I realized then that, as well-intentioned as my “chosen, deliberate” compassion had been, in a terribly important way it had been incomplete and even destructive … because I had excluded MYSELF from it.

Paradoxically, a great deal of our judgment of others is created from not having compassion for ourselves.

Now when I notice myself judging, I check in with myself: What don’t I like, that I’m not giving myself permission to dislike? Where am I leaving myself out of my compassion and consideration? Is there something I need to do differently in order to respect, honor, and care for my own well-being? What am I afraid I might lose if I speak up, and is that something I need to be willing to risk losing, for the sake of my own well-being?

I notice when I ask myself these questions, I feel empowered to care well for myself. And as I feel this empowerment and make authentic choices that genuinely support my well-being, my judgments fall away, my heart opens, and I become more present and available to myself, to Life, and to others in a way that feels deeply beautiful to me.

Compassionate Noticing has given me the capacity to simply FEEL and NOTICE my experience without having to figure out, fix, change, avoid, or stop having it. I notice that the more I practice this kind of mindfulness, the more of this “spontaneous compassion” I feel for myself and others, the less I judge and react, and the more I’m able to stay connected to and honor — in the moment — what’s true for me.  Because of all this, I’m more able to Be and create what I value and delight in most, in this world.

And to think the doorway to all this was giving myself permission to “be a jerk” and dislike what someone else was doing.

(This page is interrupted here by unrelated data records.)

# Estimates from a network trained on simulations for possibly hypothetical materials

Sr2Mg12Ti5Al3 (space group R3m) by ML-r²SCAN -> plasma frequency 1.91 eV
non-crystalline Al15.6Hf10Zr8.5La3O58.4N4.4 by ML-r²SCAN with HSE06's shift (remark: a learned potential made the glass; this method failed a lab check) -> estimated Tauc gap 4.64 eV
Cu2 Mg1 S3 Se1 Si1 (space group #31) by ML-r²SCAN -> shear modulus 29.4 GPa
Mn3 Si2 V3 (space group #155) by ML-r²SCAN -> resistivity at 300 K 38.2 μΩ cm
Ta2 Ti1 W1(1 1 0) slab (space group #216) by ML-r²SCAN -> work function 4.67 eV
Hf1 Li1 S4 Y1 (space group #74) by ML-r²SCAN+rVV10 (remark: without LO-TO splitting) -> highest zone-center phonon 373 cm-1
amorphous iron-iridium-boron (46 at.% Fe, 30 at.% Ir and 24 at.% B) by ML-r²SCAN (remark: a learned potential made the glass; the modulus is about 15% above a fully relaxed glass's) -> Young's modulus 170 GPa
Ag3 Bi1 Co2 O6 (space group #12), Ag–Co antisite pair, charge: 0 by ML-r²SCAN -> energy to exchange two nearby atoms 2.67 eV
C3 Na1 O6 Zr6 (space group #162) by ML-r²SCAN -> bulk modulus 90 GPa
rhombohedral indium monoselenide (0001) with a barium molybdate (001) overlayer by ML-r²SCAN+rVV10 (remark: this method failed a lab check) -> work of separation 0.29 J/m²
CdSbP (space group C2), S on P's site by ML-r²SCAN+rVV10 with HSE06 band edges (remark: further charges may be stable) -> transition level above valence band (+1/0) 0.69 eV
non-crystalline Te20.6Si10.8Al2.4O66.3 by ML-r²SCAN+rVV10 (remark: a learned potential made the glass) -> density 4.50 g/cm³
Sn3Ir3S8O4 (P-3m1); ML-r²SCAN+rVV10; absorption cross section per unit volume of a small sphere in water from 400 to 700 nm: 5.5 μm²/μm³
Fe2Pd3Zn2 (C2/m); ML-r2SCAN; absorption cross section per unit volume of a small sphere in water from 400 to 700 nm: 17 μm²/μm³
# Output of a DFT surrogate for known or invented materials

Ag₂CuBr₃ (space group P3m1)
functional: ML-r²SCAN+rVV10
electron effective mass: 0.251 m_e

MgAu₁₂Tl₃ (space group P4/mmm)
functional: ML-r²SCAN
predicted band gap: 0.00 eV

Rb2PbAs4O12 (space group I-4)
functional: ML-HSE
predicted band gap: 5.02 eV

amorphous Si₀.₇₃Sr₀.₂₇O₀.₇₂₅N₀.₆₇
functional: ML-r²SCAN+rVV10
remark: a learned potential made the glass
formation energy: -2.15 eV/atom

Ni₄Ir₂Pd₂RuO₁₈ (space group Cmm2)
functional: ML-r²SCAN
plasma frequency: 1.09 eV

Sc₂TcO₅ (space group P1̄)
functional: ML-HSE06, on the structure from r²SCAN
electronic permittivity in HSE06: 5.12

PtAu₂MoO₆ (space group C2/c)
functional: ML-r²SCAN
hole mass: 1.49 m_e

YTiMnGe2 (space group I-4m2), (001) surface
functional: ML-r²SCAN+rVV10
surface energy: 1.71 J/m2

Cu4InSn (space group P3m1), (11-20) surface
functional: ML-r²SCAN
surface energy: 0.93 J/m2

La₃In/ZnO (0001̄)
functional: ML-r²SCAN with HSE06 band edges
remark: this method failed a lab check
electron barrier: -0.17 eV

Zn₂GaO₂N (space group Cmc2₁), (0 1 0)-oriented surface
functional: ML-r²SCAN
ionization potential: 5.79 eV

hexagonal Co (101̄0)/Sb₂Te₃ (0001) interface
functional: ML-r²SCAN+rVV10 with HSE06 band edges
remark: this method failed a lab check
electron barrier: -0.15 eV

Estimates from a network trained on simulations for real and hypothetical materials (not calculations)

| Crystal | Space group | Theory | Energy separation to the next conduction band [eV] |
|---|---|---|---|
| monoclinic C16H12N2Sn2 | P21/m | ML-r2SCAN+rVV10 | 0.0 |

Estimates, from a fitted model

For each compound: ML-estimated Debye temperature Θ_D [K]; ML-estimated bulk modulus B [GPa]; ML-estimated enthalpy of formation [eV/atom]; ML-estimated thermal conductivity λ [W/(m K)]; ML-estimated atomic volume [Å³]
CdSb4Al4Se: 260 56 -0.37 5.6 29
Cu3Sb0.5Sn0.5S4: 290 70 -0.35 2.07 19.5
Ca0.8Sc0.2Ni0.68Sn3.13 (Cmmm, no. 65): 250 63 -0.47 15.6 23
Pd4Ga4Eu3: 210 76 -0.83 15.1 21
SYFe: 360 101 -1.27 3.37 17.6
Nd0.8Ho0.2 (R-3m, no. 166): 160 35.3 -0.06 9.6 33
Al3Sc0.44Hf0.56: 510 96 -0.45 54 17.3
CeNi2P1.2Ge0.8: 350 119 -0.95 6.3 15.7
Sr2YSc0.3Mn2.7O6.85: 440 121 -2.89 2.37 13.3
LaBiTeSO: 200 53 -1.76 1.16 25
YPt4B4: 280 216 -0.52 15.6 12.8
Bi7Mg3: 130 37.1 -0.15 10.8 30
InK3P2: 230 22.5 -0.52 1.52 32
As2CeNi: 290 91 -0.99 7.3 19.4
Bi2Tb: 160 58 -0.71 13.6 29
Ga2Ta: 330 130 -0.21 13.6 17.0
Mn3Ga2Si3: 470 114 -0.26 8.6 13.8
ErV5SiNiRh: 390 160 -0.44 7.9 14.7
CeSiTe3: 170 34.7 -0.97 0.87 32
Nb1.64Ru0.36: 350 204 -0.17 52 17.1
Zr0.1Pt0.9: 260 258 -0.43 37.5 15.5
Dy3P4Pt3: 260 145 -1.31 8.9 17.8
Co1.83Mn0.17B: 560 234 -0.28 16.1 9.1
Pt5Mg: 270 217 -0.33 37.0 15.6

## Co6 In1 Pa3 Si12 in P-1, No. 2
ML-r2SCAN meta-GGA results
magnitude of the spin polarization at the Fermi level: 1.5 %

## Ca1 Co1 Ir1 Y1 in Pnma, No. 62
ML-r2SCAN meta-GGA results
magnitude of the spin polarization at the Fermi level: 0.3 %

## Cu19 Rh2 Sc6 in I-4, No. 82
ML-r2SCAN meta-GGA results
magnitude of the spin polarization at the Fermi level: 4.5 %

## Mn3 Pt1 in Fm-3m, No. 225
ML-r2SCAN meta-GGA results
magnitude of the spin polarization at the Fermi level: 29.0 %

# Neural-network predictions for real and hypothetical materials (not simulated directly)

At the ML-DFT-r2SCAN level, Sb3S in contact with a-ZrO2 (remark: a learned potential made the glass) shows a unrelaxed work of separation of 0.5 J/m².

According to ML-DFT-r2SCAN, Sr6Ag2Au (P21/c) has a predicted band gap of 0.0 eV.

According to ML-DFT-r2SCAN, glassy La–Ta–As–Te (28 at.% La, 11 at.% Ta, 13 at.% As and 48 at.% Te) (remark: a learned potential made the glass) has a static dielectric constant of 24.

At the ML model of a dielectric-dependent hybrid + SOC level, Na0.5Ag0.5TaO3/Sr0.5Pb0.5HfO3 on PbHf0.75Sn0.25O3(001) (remark: this method failed a lab check) shows a hole barrier from the first layer into the second of -0.4 eV.

At the ML-DFT-r2SCAN level, glassy Si-La-Ti-O-N (cation ratio Si:La:Ti = 49:47:4, N/(N+O) = 0.17) (remark: a learned potential made the glass) shows a formation energy of -3.0 eV/atom.

At the ML-r2SCAN with HSE06 band edges level, the GaN(0001)–V4As3 interface (remark: this method failed a lab check) shows an electron barrier of 0.8 eV.

According to ML-DFT-r2SCAN, Ga7 Ti8 V7 Zr2 (P-4m2) has a bulk modulus of 119 GPa.

At the ML-r2SCAN+U level, RbBa2PuFe2CuO10 (P21/c) shows an electron effective mass of 4 m_e.

At the ML-r2SCAN with hybrid band edges level, the a-Y0.9Al0.1O1.5/1L WSe2 interface (remark: a learned potential made the glass; this method failed a lab check) shows an electron barrier of 2.7 eV.

At the ML-DFT-r2SCAN level, an amorphous SiO2–HfO2 dielectric stack whose holmium oxide interlayer contains 10.9×10¹⁴ cations per square centimetre (remark: a learned potential made the glass; this method failed a lab check; the HfO2 is largely crystalline) shows a threshold shift of -0.34 V.

According to ML-r2SCAN+rVV10, C15H14CoN2O4 (P-1) has a predicted band gap of 1.5 eV.

At the ML model of a dielectric-dependent hybrid + SOC level, PbZr0.75Ti0.25O3/Sr0.5Pb0.5Zr0.75Ti0.25O3 on KTaO3(001) (remark: this method failed a lab check) shows an electron barrier from the first layer into the second of 0.3 eV.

| formula | space group | functional | r2SCAN+SOC band gap [eV] |
|---|---|---|---|
| monoclinic Al2GaP3 | Cc | ML-r2SCAN+SOC | 1.8 |
| CsWHP2O9 | P21/c | ML-r2SCAN+SOC | 3.6 |
| tetragonal Cu4GeS2F4 | P4/mnc | ML-r2SCAN+SOC | 1.0 |
| CsSc3SiS7 | P63 | ML-r2SCAN+SOC | 2.2 |
| YAgOTe | Pcca | ML-r2SCAN+SOC | 1.6 |
| TeO3 | Cmcm | ML-r2SCAN+SOC | 1.5 |
| rhombohedral CaRaPo2 | R-3m | ML-r2SCAN+SOC | 0.9 |
| Ca2BeAs2 | Ibam | ML-r2SCAN+SOC | 1.0 |
| monoclinic ZnBaCsCl5 | C2/c | ML-r2SCAN+SOC | 5.3 |
| orthorhombic Ga2Ra2Se5 | Imma | ML-r2SCAN+SOC | 1.5 |
| trigonal YBaCsBr6 | P-31c | ML-r2SCAN+SOC | 4.9 |
| monoclinic Y5AcN6 | C2/m | ML-r2SCAN+SOC | 0.4 |
| C17H17BrN2O3 | P-1 | ML-r2SCAN+SOC | 2.7 |
| trigonal W8Se9S16 | P-3 | ML-r2SCAN+SOC | 1.0 |
| monoclinic CeBa3Na2Se6 | C2/m | ML-r2SCAN+SOC | 0.9 |
| triclinic TaSeO5 | P1 | ML-r2SCAN+SOC | 3.7 |
| Mg3CdCl8 | R-3m | ML-r2SCAN+SOC | 4.9 |
| hexagonal Hf2N2S | P6_3/mmc | ML-r2SCAN+SOC | 1.2 |
| SrGa2TiO6 | C2/c | ML-r2SCAN+SOC | 3.9 |
| Hf2N2Se | Immm | ML-r2SCAN+SOC | 2.2 |
| triclinic C16H14I2O2S | P-1 | ML-r2SCAN+SOC | 2.8 |
| rhombohedral PdZn3Sr3O8 | R-3m | ML-r2SCAN+SOC | 1.5 |
| monoclinic H16C9Se2O3 | P2_1 | ML-r2SCAN+SOC | 3.8 |
| tetragonal InAsO3 | P-42_1c | ML-r2SCAN+SOC | 3.0 |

## NaBaTiNbO6 in R3m, (0001)-oriented surface
an ML model of the study of adsorption in HSE06 (starting from r2SCAN's structures) results
OH adsorption energy (HSE06): 1.93 eV

## Ti7B10C2 in Immm, (010)-oriented surface
ML-r2SCAN results
DFT-r2SCAN NH3 adsorption energy: -1.46 eV

## Ni3Pt4 in R3, (3-1-21)-oriented surface
ML-r2SCAN results
meta-GGA (r2SCAN) adsorption energy for *S: -1.94 eV

## Zr4NbN3 in Pm-3m, (100) surface
ML-r2SCAN results
meta-GGA (r2SCAN) adsorption energy for *H: -0.88 eV

## TlDyV2O8 in P4/nnc, (100)-oriented surface
an ML model of the study of adsorption in HSE06+D4 (starting from r2SCAN's structures) results
ΔE_ads(OH) at the HSE06-D4 level: 2.22 eV

## PbBr in Pccm, (120) surface
an ML model of the study of adsorption in HSE06+D4 (starting from r2SCAN+rVV10's structures) results
ΔE_S* (HSE06+D4): 0.08 eV

## Li2SrSiTe4 in I-42m, (105) surface
ML-RPBE results
E_ads(H) from RPBE: 0.80 eV

## Rb2PtSeS in Imm2, (110)-oriented surface
an ML model of the study of adsorption in HSE06+D4 (starting from r2SCAN's structures) results
ΔE_H* (HSE06+D4): 0.16 eV

## Cu4AlSi in P3m1, (01-12)-oriented surface
ML-r2SCAN results
meta-GGA (r2SCAN) adsorption energy for *C: 3.31 eV

## DyGaAl in P63/mmc, (0001)-oriented surface
an ML model of the study of adsorption in HSE06 (starting from r2SCAN+rVV10's structures) results
CO adsorption energy (HSE06): -1.78 eV

## Pd13Se24 in P-1, (110)-oriented surface
ML-r2SCAN results
meta-GGA (r2SCAN) adsorption energy for *H: -0.20 eV

## Hf6BeZn2Te4S8 in Pmc21, (110) surface
ML-RPBE results
E_ads(C) from RPBE: 3.11 eV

# Properties predicted by machine learning

MgF2 in P6_2
functional: ML-r2SCAN and r2SCAN+rVV10
static dielectric constant: 4.69

amorphous As10Si5Se85
functional: ML-r2SCAN+D3
remark: a learned potential made the glass
predicted gap without tail states: 1.68 eV

C21H15NS2 in P-1, Na(i), Δμ at the growth limit of lowest defect ΔHf
functional: ML-r2SCAN with HSE06 band edges
remark: further charges may be stable
formation energy with Fermi level in mid gap: 1.08 eV

amorphous Ge28P11Te61
functional: an ML model of a learned potential
density: 5.20 g/cm³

Values estimated by a neural network (not calculations).

[ML-r2SCAN] HfNiBi2 [Cmcm]: mean sound speed = 1.57 km/s
[ML-r2SCAN+rVV10] AgP3Ge2H6S [P-1]: mean sound speed = 1.87 km/s
[ML-r2SCAN] ZrCo3Si2 [C2/m]: mean sound speed = 4.33 km/s
[ML-r2SCAN] TmAg2Si2 [I4/mmm]: mean sound speed = 2.95 km/s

Predictions of a model fitted to DFT for materials that may not exist (not first-principles results):

Calculations on the (11-2) facet of GaGeO6Sc2 in P21/c with ML-r²SCAN yield a VBM depth below vacuum of 5.59 eV.
Calculations on the (10-14) facet of NdS6Sb3 in R-3m with ML-r2SCAN+rVV10 (remark: 4f levels left out) yield a VBM depth below vacuum of 5.28 eV.
Calculations on the (11-23) facet of In3ScSe6 in P-31m with ML-r²SCAN yield a VBM depth below vacuum of 6.07 eV.
Calculations on the (010) surface of Al3AsSe3 in Cm with ML-r2SCAN+rVV10 yield a VBM depth below vacuum of 5.77 eV.
Calculations on the (11-1) surface of Ba6Te3Se2S in C2/m with ML-r2SCAN+rVV10 yield a VBM depth below vacuum of 4.49 eV.
Calculations on the (30-2) facet of As6HgSi3Zn2 in C2 with ML-r²SCAN yield a VBM depth below vacuum of 5.29 eV.
Calculations on the (010) surface of CaTi2SnO6 in Pmn21 with ML-r²SCAN yield a VBM depth below vacuum of 5.62 eV.
Calculations on the (001) facet of Cl6Ga2Hg3O2Se2 in P-1 with ML-r²SCAN yield a VBM depth below vacuum of 7.04 eV.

single-layer MoS$_{2}$/ZrTe$_{2}$ by ML-r2SCAN+rVV10 → unrelaxed W$_{sep}$ 0.26 J/m²
single-layer WSe$_{2}$/Ti$_{3}$C$_{2}$Cl$_{2}$ by ML-r2SCAN+rVV10 → unrelaxed W$_{sep}$ 0.28 J/m²
single-layer arsenene/Ga(010) by ML-r2SCAN+rVV10 → unrelaxed W$_{sep}$ 0.92 J/m²
monolayer GaSe on NiTe2 by ML-r2SCAN+rVV10 → unrelaxed W$_{sep}$ 0.26 J/m²
single-layer BiOI/Tl(0001) by ML-r2SCAN+rVV10 → unrelaxed W$_{sep}$ 0.36 J/m²
monolayer GaSe on Pd(111) by ML-r2SCAN+rVV10 → unrelaxed W$_{sep}$ 1.13 J/m²
monolayer ZrSe2 on Tl(0001) by ML-r2SCAN+rVV10 → unrelaxed W$_{sep}$ 0.62 J/m²
single-layer ZrS$_{3}$/TiN(100) by ML-r2SCAN+rVV10 → unrelaxed W$_{sep}$ 1.31 J/m²
monolayer GeS on Ag(111) by ML-r2SCAN+rVV10 → unrelaxed W$_{sep}$ 0.81 J/m²
single-layer WSSe (S side down)/Mo(100) by ML-r2SCAN+rVV10 → unrelaxed W$_{sep}$ 1.97 J/m²
single-layer SnSe$_{2}$/1T-TaSe$_{2}$ by ML-r2SCAN+rVV10 → unrelaxed W$_{sep}$ 0.25 J/m²
monolayer WSSe (S side down) on V(110) by ML-r2SCAN+rVV10 → unrelaxed W$_{sep}$ 1.90 J/m²
single-layer SnS$_{2}$/Sb(0001) by ML-r2SCAN+rVV10 → unrelaxed W$_{sep}$ 0.28 J/m²
single-layer ZrNCl/Ag(111) by ML-r2SCAN+rVV10 → unrelaxed W$_{sep}$ 0.42 J/m²
single-layer InSe/Ag(110) by ML-r2SCAN+rVV10 → unrelaxed W$_{sep}$ 0.62 J/m²
single-layer α-In$_{2}$Se$_{3}$ (octahedral In down)/Y(0001) by ML-r2SCAN+rVV10 → unrelaxed W$_{sep}$ 6.05 J/m²
single-layer BiOCl/TiC(100) by ML-r2SCAN+rVV10 → unrelaxed W$_{sep}$ 0.33 J/m²
single-layer SnS$_{2}$/TaSe$_{2}$ by ML-r2SCAN+rVV10 → unrelaxed W$_{sep}$ 0.24 J/m²
monolayer SnS2 on ZrN(100) by ML-r2SCAN+rVV10 → unrelaxed W$_{sep}$ 2.96 J/m²
single-layer Bi$_{2}$Se$_{3}$/Mo(100) by ML-r2SCAN+rVV10 → unrelaxed W$_{sep}$ 5.15 J/m²
single-layer ZrSe$_{2}$/RuO$_{2}$(110) by ML-r2SCAN+rVV10 → unrelaxed W$_{sep}$ 0.33 J/m²
single-layer HfSe$_{2}$/Ru(0001) by ML-r2SCAN+rVV10 → unrelaxed W$_{sep}$ 1.37 J/m²
single-layer GaSe/Ta(110) by ML-r2SCAN+rVV10 → unrelaxed W$_{sep}$ 4.20 J/m²
single-layer WSSe (Se side down)/Mo(100) by ML-r2SCAN+rVV10 → unrelaxed W$_{sep}$ 1.47 J/m²
single-layer ZrS$_{3}$/Au(100) by ML-r2SCAN+rVV10 → unrelaxed W$_{sep}$ 0.63 J/m²
single-layer TiS$_{3}$/Ru(0001) by ML-r2SCAN+rVV10 → unrelaxed W$_{sep}$ 3.02 J/m²
single-layer PbI$_{2}$/1T-TaSe$_{2}$ by ML-r2SCAN+rVV10 → unrelaxed W$_{sep}$ 0.21 J/m²
single-layer WSSe (S side down)/Nb$_{2}$CS$_{2}$ by ML-r2SCAN+rVV10 → unrelaxed W$_{sep}$ 0.34 J/m²
single-layer WS$_{2}$/ZrTe$_{2}$ by ML-r2SCAN+rVV10 → unrelaxed W$_{sep}$ 0.27 J/m²
single-layer PtS$_{2}$/Ru(10-10) by ML-r2SCAN+rVV10 → unrelaxed W$_{sep}$ 3.37 J/m²
single-layer PbI$_{2}$/Ru(10-10) by ML-r2SCAN+rVV10 → unrelaxed W$_{sep}$ 1.03 J/m²
monolayer MoSSe (Se side down) on Ir(100) by ML-r2SCAN+rVV10 → unrelaxed W$_{sep}$ 1.59 J/m²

Values estimated by a neural network for possibly hypothetical materials:

1. Cd–AlGaN₂(0001) interface: ML-r2SCAN with HSE06 band edges (remark: this method failed a lab check) barrier height ΦBn 1.44 eV
2. CuSe₂–Si(001) interface: ML-r2SCAN with HSE06 band edges (remark: this method failed a lab check) barrier height ΦBn 0.27 eV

Task: estimate the ML-r2SCAN+rVV10 with HSE06 band edges result for the rock salt-type BaO(110)–TiN(001) interface.
Answer: electron barrier -0.1 eV

Q: What does ML-DFT-r2SCAN give for La5Ag3Pd4Se16 [R3m]?
A: The shear modulus is 17 GPa.

Task: estimate the ML-r2SCAN+rVV10 result for amorphous La79Al21 oxide (remark: a learned potential made the glass).
Answer: Young's modulus 83 GPa

Task: estimate the ML-DFT-HSE06 result for the (010) surface of C6H18N8O6S2 [P-1] (from the bulk band edges).
Answer: ionization potential 6.3 eV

ML estimates

With ML-r2SCAN, we obtain for Ag2NiWO4 in P1, #1 (remark: without LO-TO splitting) a top zone-centre optical mode of 819 cm-1.
With ML-r2SCAN+rVV10 with HSE06 band edges, we obtain for the NiSi2(111)/1L PdS2 junction (remark: this method failed a lab check) an electron barrier height of 0.69 eV.
Calculations on a neutral iridium monovacancy in Rb4Ba12Zr3Ir15N6 in I4/m, #87 (Ir-rich) with ML-r2SCAN yield a defect formation enthalpy ΔH_f of 0.88 eV.
Calculations on Sb0.18Se0.82 glass with ML-r2SCAN+D3 (remark: a learned potential made the glass) yield an estimated E_g excluding tail states of 1.12 eV.
With ML-r2SCAN+rVV10, we obtain for Ni(111) on CaCO3(10−14) (calcite structure) (remark: this method failed a lab check) a reversible work per unit area to separate the interface into two free surfaces of 0.76 J/m².
Calculations on Zr2SiSSe2 in P-4m2, #115 with ML-r2SCAN yield an estimated band-gap energy of 0.00 eV.
Calculations on Hf5Ge3 on AlN(0001) with ML-r2SCAN yield an interface energy E_int of 2.13 J/m².
Calculations on HfInTcMo in I-4m2, #119 with ML-r2SCAN yield a plasma energy of 2.53 eV.
With ML-r2SCAN with HSE06 band edges, we obtain for Ta2C/CdZnTe2(001) (remark: this method failed a lab check) an electron barrier height of 0.70 eV.
With ML-r2SCAN with hybrid band edges, we obtain for an a-Sc0.7Zn0.3O1.35/4H-SiC gate stack (remark: a learned potential made the glass; this method failed a lab check) a CBO (Sc0.7Zn0.3O1.35 − 4H-SiC) of 0.08 eV.
With ML-r2SCAN, we obtain for Al7Ga7MoSe7S17 in Cmc21, #36 a high-frequency dielectric constant ε_∞ (r2SCAN) of 5.54.
With ML-r2SCAN, we obtain for a neutral scandium monovacancy in Sc3Mn5Al3Sn4Ge2 in Amm2, #38 (Sc-rich) a defect formation enthalpy ΔH_f of 2.35 eV.
Calculations on SnSi15F64 in P-43m, #215 with ML-r2SCAN+rVV10 yield an electron effective mass m* of 1.59 m_0.
With ML-r2SCAN, we obtain for V2C on BeTe(110) an interface energy E_int of 1.75 J/m².
Calculations on TiTeF8 in P21 with ML-r2SCAN and r2SCAN+rVV10 yield a static dielectric constant of 10.2.
With ML-r2SCAN, we obtain for Ho2S3 in Pnma (at 300 K) a lattice thermal conductivity κ_pure of isotopically pure material of 3.09 W/m-K.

What an amazing Life this is.

Blessings on us all,

Thriving Life


1Compassionate Noticing (CN) is a type of presence practice or mindfulness meditation that includes elements that have been proven to rewire the brain in positive ways, including helping to heal trauma:  noticing present-moment experience, and processing painful experiences within an empathic, resonant group field. CN has been an absolutely essential healing resource in my life, and is the primary source of my capacity to remain present in the midst of my own reactivity. I’m forever grateful to my dear friend Eric Sucher for creating and sharing the Compasionate Noticing process with me.